(PASSAGE SHOWN)
- - - - -

Simplify tests/e2e/tensor_ops. (#17854)

Forked from https://github.com/iree-org/iree/pull/17766

* ~~Move `tests/e2e/tensor_ops/pack_i8.mlir` to
`tests/e2e/cpu_specific/pack_i8_vnni.mlir` and add a comment explaining
what is VNNI specific about it~~
* Enable `tensor_cast` and `unpack` tests on CUDA
* Add Metal and ROCm/HIP test suites to Bazel
* Share test srcs lists between:
  * CPU and VMVX
  * Vulkan and Metal (both using SPIR-V codegen)
  * CUDA and ROCm (both using LLVMGPU codegen)
diff --git a/tests/e2e/tensor_ops/BUILD.bazel b/tests/e2e/tensor_ops/BUILD.bazel
index 35500dc..4b164e0 100644
--- a/tests/e2e/tensor_ops/BUILD.bazel
+++ b/tests/e2e/tensor_ops/BUILD.bazel
@@ -12,48 +12,34 @@
     licenses = ["notice"],  # Apache 2.0
 )

- - - - -

(DIRECTIONS)
a - Which tests does the commit message on simplifying tests/e2e/tensor_ops say to enable on CUDA?
b - According to the commit message on simplifying tests/e2e/tensor_ops, what do Vulkan and Metal have in common that accounts for their sharing a test srcs list, and what do CUDA and ROCm have in common? Explain in one or two sentences.

(GIVEN DATA)
- - - - -

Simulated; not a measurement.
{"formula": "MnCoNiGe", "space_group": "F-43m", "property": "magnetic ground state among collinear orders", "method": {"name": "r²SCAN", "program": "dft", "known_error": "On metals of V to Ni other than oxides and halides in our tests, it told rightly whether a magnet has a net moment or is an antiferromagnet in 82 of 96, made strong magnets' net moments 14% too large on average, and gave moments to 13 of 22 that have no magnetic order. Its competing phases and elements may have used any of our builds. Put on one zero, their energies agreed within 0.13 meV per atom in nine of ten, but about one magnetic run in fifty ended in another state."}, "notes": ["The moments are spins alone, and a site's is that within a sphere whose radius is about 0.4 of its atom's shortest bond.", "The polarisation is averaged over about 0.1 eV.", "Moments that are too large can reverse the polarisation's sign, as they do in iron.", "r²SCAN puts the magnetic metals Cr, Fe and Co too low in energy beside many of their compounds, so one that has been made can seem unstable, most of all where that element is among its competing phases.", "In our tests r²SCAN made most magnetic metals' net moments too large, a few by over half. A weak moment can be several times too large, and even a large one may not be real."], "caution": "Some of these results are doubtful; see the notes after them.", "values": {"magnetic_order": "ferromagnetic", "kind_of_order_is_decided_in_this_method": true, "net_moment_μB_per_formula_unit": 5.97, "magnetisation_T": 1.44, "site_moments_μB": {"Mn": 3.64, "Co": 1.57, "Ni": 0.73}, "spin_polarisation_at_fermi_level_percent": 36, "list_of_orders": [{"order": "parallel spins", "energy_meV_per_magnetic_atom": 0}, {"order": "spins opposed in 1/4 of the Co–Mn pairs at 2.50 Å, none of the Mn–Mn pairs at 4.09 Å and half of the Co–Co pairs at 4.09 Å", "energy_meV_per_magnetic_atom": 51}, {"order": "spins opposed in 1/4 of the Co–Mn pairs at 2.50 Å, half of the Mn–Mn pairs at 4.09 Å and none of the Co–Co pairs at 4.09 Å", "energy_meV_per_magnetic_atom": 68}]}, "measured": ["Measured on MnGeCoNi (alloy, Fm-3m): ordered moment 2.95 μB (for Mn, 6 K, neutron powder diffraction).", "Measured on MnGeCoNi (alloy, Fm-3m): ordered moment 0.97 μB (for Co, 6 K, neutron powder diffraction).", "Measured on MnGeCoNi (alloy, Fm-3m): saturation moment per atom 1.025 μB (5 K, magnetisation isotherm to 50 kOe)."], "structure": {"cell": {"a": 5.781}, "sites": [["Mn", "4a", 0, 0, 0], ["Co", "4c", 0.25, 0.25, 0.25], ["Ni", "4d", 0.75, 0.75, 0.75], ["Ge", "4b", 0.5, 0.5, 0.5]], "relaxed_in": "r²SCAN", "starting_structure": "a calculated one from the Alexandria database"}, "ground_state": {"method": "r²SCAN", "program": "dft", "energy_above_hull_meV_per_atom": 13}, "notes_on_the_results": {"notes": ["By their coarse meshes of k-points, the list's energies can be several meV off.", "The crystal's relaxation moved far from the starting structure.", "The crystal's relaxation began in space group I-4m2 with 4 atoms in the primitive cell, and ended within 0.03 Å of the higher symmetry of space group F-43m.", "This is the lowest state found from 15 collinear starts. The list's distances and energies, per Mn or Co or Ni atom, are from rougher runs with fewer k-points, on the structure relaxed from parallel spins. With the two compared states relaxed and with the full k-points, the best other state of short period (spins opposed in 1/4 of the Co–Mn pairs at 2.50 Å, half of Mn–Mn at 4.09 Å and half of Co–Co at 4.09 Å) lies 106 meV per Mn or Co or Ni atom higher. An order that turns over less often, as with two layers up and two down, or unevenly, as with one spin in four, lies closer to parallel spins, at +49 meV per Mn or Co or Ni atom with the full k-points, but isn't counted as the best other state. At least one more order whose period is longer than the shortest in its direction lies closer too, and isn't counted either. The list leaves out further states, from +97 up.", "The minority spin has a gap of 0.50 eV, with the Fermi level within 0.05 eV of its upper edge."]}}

- - - - -

(ANSWERS FOR THIS EXERCISE)
a - The `tensor_cast` and `unpack` tests.

b - Vulkan and Metal share a test srcs list because both use SPIR-V codegen. CUDA and ROCm share one because both use LLVMGPU codegen.